7. The following table describes the distance covered by a body moving along a straight line to north direction for the first 10 seconds.

S(m) 0 20 40 60 80 100
t(s) 0 2 4 6 8 10



Based on the information given in the table,
(a) Plot the distance against time graph using square sheet.
(b) Compute the velocity of the car.
(c) Plot the velocity against time graph of the car using square sheet.
(d) Determine the initial position of the car

Given the table
t (s): 0, 2, 4, 6, 8, 10
S (m): 0,20,40,60,80,100

Observations: S increases linearly with t. The motion is uniform (constant speed) to the north.

(a) How to plot S vs t on squared paper
- Choose scales that fit the data nicely. A convenient choice:
- x-axis (time): 1 cm = 1 s → x from 0 to 10 cm.
- y-axis (distance): 1 cm = 10 m → y from 0 to 10 cm (0 to 100 m).
- Label axes: horizontal axis "t (s)", vertical axis "S (m)".
- Plot the points: (0,0), (2,20), (4,40), (6,60), (8,80), (10,100). With the chosen scale these are at:
- (0 cm, 0 cm), (2 cm, 2 cm), (4 cm, 4 cm), (6 cm, 6 cm), (8 cm, 8 cm), (10 cm, 10 cm).
- Join the points with a straight line — you will get a straight line through the origin.

(b) Compute the velocity
- Velocity = slope = ΔS / Δt.
- Using any two points, e.g. (0,0) and (10,100): v = (100 − 0) m / (10 − 0) s = 10 m/s.
- So the car’s speed is 10 m/s to the north (constant).

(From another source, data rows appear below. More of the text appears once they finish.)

{"formula": "rhombohedral CrZnSbTe", "sg": "R3m", "xc": "DFT (r2SCAN)", "remark": "the magnetic order is undecided", "magnetic moment [μB per atom]": 0.00}
{"formula": "tetragonal WIr", "sg": "P4/mmm", "xc": "DFT-PBE", "magnetic moment [μB per atom]": 0.00}
{"formula": "ZrCuGa", "sg": "P63mc", "xc": "DFT-PBE", "magnetic moment [μB per atom]": 0.00}
{"formula": "α-ZrNCl", "sg": "Pmmn", "xc": "r2SCAN+rVV10", "magnetic moment [μB per atom]": 0.00}
{"formula": "AgCdMo2F16", "sg": "P-1", "xc": "r2SCAN+U", "largest atomic moment [μB]": 0.55, "magnetisation [T]": 0.00, "lead of parallel spins over the best other order [meV per magnetic atom]": -4.2}
{"formula": "cubic Li2CuAs", "sg": "F-43m", "xc": "hybrid DFT (HSE06)", "calculated least direct gap [eV]": 1.51}
{"formula": "monoclinic Cs2CrI4", "sg": "P21/c", "xc": "r2SCAN+rVV10", "formation energy [eV per atom]": -1.23}
{"formula": "monoclinic Na2Fe2SeS3", "sg": "P21", "xc": "DFT (r2SCAN)", "formation energy [eV per atom]": -0.88}
{"formula": "LiBiSe2", "sg": "P3m1", "xc": "HSEsol", "magnetic moment [μB per atom]": 0.00}
{"formula": "Ac2AgIn", "sg": "P4/mmm", "xc": "DFT (r2SCAN)", "formation energy [eV per atom]": -0.41}
{"formula": "monoclinic Fe2O3", "sg": "C2/c", "xc": "r2SCAN+U", "volume [Å³ per atom]": 10.7, "experimental value": "Fe2O3 (R-3c): volume 10.06 Å³/atom (diffraction)"}
{"formula": "triclinic Ni8O9", "sg": "P-1", "xc": "r2SCAN+U", "formation energy [eV per atom]": -1.10}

Crystal; Symmetry; System; expt.; Method; Remark; Result
Sr3Sc3Sb4; P2/m; -; -; r²SCAN; -; magnetic moment 0.03 μ_B/atom
In2SnTe (01-12); R3m; -; -; r2SCAN+rVV10; perhaps lowered by a distortion; surface formation energy 0.47 J/m2
FeTa3O6F6; P-1; -; -; r2SCAN+U+rVV10; -; density ρ 6.21 g/cm^3
Sc4BN5; P21/c; -; -; r²SCAN; -; ΔH_f -1.95 eV atom⁻¹
La5Al12; Pmmm; -; -; r²SCAN; -; ΔH_f -0.50 eV atom⁻¹
ordered TiGe0.5Si1.5; Pmmn; -; -; r²SCAN; -; ΔH_f -0.50 eV atom⁻¹
LaNb2O6; Pnma; double counting: following, bands: pbesol, kelvin: 600; -; PBEsol+DMFT at 600 K, paramagnetic; -; "PM-state E_gap (DMFT) 0.0 eV; effective mass enhancement from dynamical mean-field theory 1.25; γ_DMFT per f.u. 10.2 mJ/(mol K²); largest persistent on-site moment along one axis in the paramagnetic DMFT solution 0.18 μB; largest instantaneous local magnetic moment along one axis from DMFT 1.41 μB"
NbMoC; Fdd2; -; -; r²SCAN; -; "modulus of rigidity 142 GPa; modulus of elasticity in tension 364 GPa"
BaLaTaO5; P212121; no spin; -; r²SCAN; -; ΔH_f -3.40 eV atom⁻¹
IrBiSb; P21/c; -; -; r²SCAN; -; "modulus of rigidity 69 GPa; modulus of elasticity in tension 172 GPa"
Ca9Nb7O24 (010); P-1; -; -; r²SCAN; -; surface formation energy 1.23 J/m2
MnFe2O4; P3m1; -; MnFe2O4 (spinel, Fd-3m): saturation moment per atom 0.714 μB; r2SCAN+U; -; magnetic moment 0.00 μ_B/atom
La2RuN3 (001); Immm; -; -; r²SCAN; -; surface formation energy 1.07 J/m2
Pd5B; P21/c; -; -; r²SCAN; -; bulk modulus 173 GPa
ordered Ga0.75Al0.25N; Pmn21; -; -; HSE06; -; atomic volume 11.1 Å³ per atom
Na2CoSn5; I-42d; -; -; r²SCAN; -; "density ρ 5.40 g/cm^3; decomposition energy (negative if stable) 140 meV/atom; E_coh per atom 2.91 eV atom⁻¹"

DFT results

According to HISS, the (100) surface of In₃AsSSe₂ (Pmn2₁, no. 31) (4.1 Å thick film) has an electron affinity (EA) of 3.5 eV.

According to HSE06, Ca3Bi3As2PS3 (Cm) has a calculated band gap of 1.5 eV.

At the HSEsol level, Na substituting for Hf in Hf2ZrIr9 (P4/mmm) (1 in 4) shows a D(E) averaged from about 0.4 eV below to about 0.4 eV above E_F of 0.604 states/eV per atom.

According to r2SCAN+D3(BJ), a neutral Se interstitial (Seᵢ) in selenium (P2₁2₁2₁, no. 19) (relative to the pure elements, supercell of 32 atoms) has an energy of formation of 0.2 eV.

According to PBEsol, As at the N position (As_{N}) (next to 2 Al, 3 In and 1 Sc) in AlIn₂ScN₄ (P2/m, no. 10) (substituted fraction x = 1/16) has a ΔE_sub of 3.1 eV.

According to HSE06, a (100) thin film of CdCsAs (~9 Å thick, indexed on the ordered crystal's axes, outermost As replaced by Bi) has a calculated band gap of 0.6 eV.

According to r2SCAN, Y₃LaO₆ (R3, no. 146) has a lattice constant a of 5.893 Å and a unit-cell edge length c of 15.16 Å.

According to SCAN, the (010) surface of Hg₅BeTe₆ (Cm, no. 8) (13.5 Å thick film) (remark: doubtful: it includes the strain energy of another functional's geometry) has a surface energy γ of 0.1 J/m^2.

Calculated properties

formula; system; functional; remark; result
clean Si0.5Ge0.5(001)-2×1, strained to the lattice of Si (−2.0%); reaction SiH4(g) → SiH3* + H* (dissociative adsorption) at the two atoms of one dimer (bare Si and bare Si), 2.36 nm² cell; r2SCAN+rVV10; one random arrangement of the alloy; "ΔE_ZPE of the intrinsic activation barrier (adsorbed state → TS) -0.03 eV; zero-point energy correction to the transition-state energy relative to the separated reactants 0.02 eV; ΔE_ZPE of adsorption, prior to reaction 0.04 eV; ZPE(product) − ZPE(separated reactants) 0.06 eV"
alpha-cristobalite SiO2 (101) surface, single silanol coverage 4.9 /nm²; "reaction O-SiMe2(NMe2)* + N2H4 → O-SiMe2(NHNH2)* + HNMe2 (co-reactant's ligand exchange; following O-H* + SiMe2(NMe2)2 → O-SiMe2(NMe2)* + HNMe2; the grafted Si is bonded to one O of the surface), 1.63 nm² cell"; r2SCAN+rVV10; -; "ΔE_ZPE of the intrinsic activation barrier (adsorbed state → TS) -0.08 eV; zero-point energy correction to the transition-state energy relative to the separated reactants -0.04 eV; ΔE_ZPE of adsorption, prior to reaction 0.04 eV; ZPE contribution to the overall reaction energy, with reactants and products both at infinite separation 0.02 eV"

Calculated properties

optB88-vdW//rev-vdW-DF2 gives cyclo[CH(O)CH2CH2CHCHCH]* → chd* + O* on Ru(10-11) (chd: 1,3-cyclohexadiene) (remark: the same calculation in rev-vdW-DF2 missed its lab check) a barrier height from the adsorbed reactant to the transition state of 0.45 eV.
optB88-vdW//rev-vdW-DF2 gives the splitting of surface-bound MoO into adsorbed molybdenum and oxygen atoms on Mo(110) (remark: the same calculation in rev-vdW-DF2 missed its lab check) a barrier height from the adsorbed reactant to the transition state of 0.16 eV.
Calculated properties

## CuO (space group P4_2/mmc), (101)-oriented surface, slab thickness = 7.7 Å
RPBE results
N(E) within ~0.2 eV of EF: 0.698 states/eV per atom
Calculated properties

- monoclinic Y6Cu6InGe2 (C2/m): r2SCAN Ge–neighbour distance averaged over the 2 closest atoms 2.681 angstrom, In–neighbour distance averaged over the 2 closest atoms 2.728 angstrom
- monoclinic Si2GeC2 (Cm): r2SCAN Ge–neighbour distance averaged over the 2 closest atoms 2.137 angstrom, Si–neighbour distance averaged over the 2 closest atoms 1.914 angstrom
- orthorhombic Sr8Sn6SiGe (Fmm2): r2SCAN Ge–neighbour distance averaged over the 2 closest atoms 2.844 angstrom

Calculated properties

| Compound | Space group | Method | Near-Fermi-level density of states (DOS, window half-width ≈ 0.2 eV) [states/eV per atom] | Fermi-surface average of v_F [10⁵ m/s] |
|---|---|---|---|---|
| NiAl2 | Immm | r2SCAN | 0.258 | 7.850 |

Formula & System & Functional & Remark & E$_{ads}$ of the reactant prior to reaction (more negative = stronger binding) [eV] & Product energy with respect to the separated reactants [eV] \\
\hline
α-cristobalite SiO$_{2}$(101) with 4.9 single Si-OH groups per nm² & etch step (*CH2)(*O)2SiF + HCl(g) → (*O)2SiClF + *CH3 (HCl breaking the Si-C back bond; CH2 in place of one of the site's O neighbours), 1.63 nm² cell & r²SCAN+rVV10 & not checked against measurements & -0.48 & 0.17 \\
Calculations on Sr2Ni2GeO7 in P21 with r2SCAN meta-GGA yield a largest atomic spin magnetic moment of 1.890 Bohr magnetons.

Computed values

Neutral Sc_Cu in ScTiCu₄Al₂ in P4/mmm (32-atom supercell, elemental reference states) was studied in r2SCAN meta-GGA, where its formation energy E_f equals 1.99 eV. Within r²SCAN+rVV10, Co_W in 2H-WSe₂ (1 out of 8) is found to have an a-axis length of 3.319 Å, a unit cell dimension c of 13.09 Å, a ⟨dNN⟩ (dopant site, 6-fold coordination) of 2.475 Å and an atomic volume change ΔΩ/Ω0 of 0.191 %.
Task: estimate the DFT-PBE result for MgSn2O3 (space group P3m1) (remark: doubtful: the gap is so narrow that the bands may be inverted).
Answer: electron band mass 0.47 m₀

Q: What does SCAN give for GeTi2C2Sn (space group P3m1)?
A: The density of electronic states g(E) within roughly 0.2 eV on either side of the Fermi level is 0.385 states/eV per atom.

Task: estimate the WC result for LaCu2 (space group P6/mmm).
Answer: atomic volume 19.8 A^3/atom
As measured, it has a volume of 20.81 Å³/atom (diffraction).

Q: What does AM05 give for BaHfO2S (space group P4/mmm)?
A: The electron band mass is 0.39 m₀.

(c) How to plot v vs t on squared paper
- Use the same time scale as for S vs t (1 cm = 1 s).
- For velocity axis use e.g. 1 cm = 1 m/s so the vertical axis goes to 10 cm for 10 m/s.
- Plot a horizontal line at v = 10 m/s from t = 0 to t = 10 s (points (0,10), (10,10)). Label vertical axis "v (m/s)". This is a constant (flat) line.

(d) Initial position
- From the table S(0) = 0 m. So the initial position (relative to the chosen origin) is 0 m (at the origin), i.e. at the reference point, 0 m north.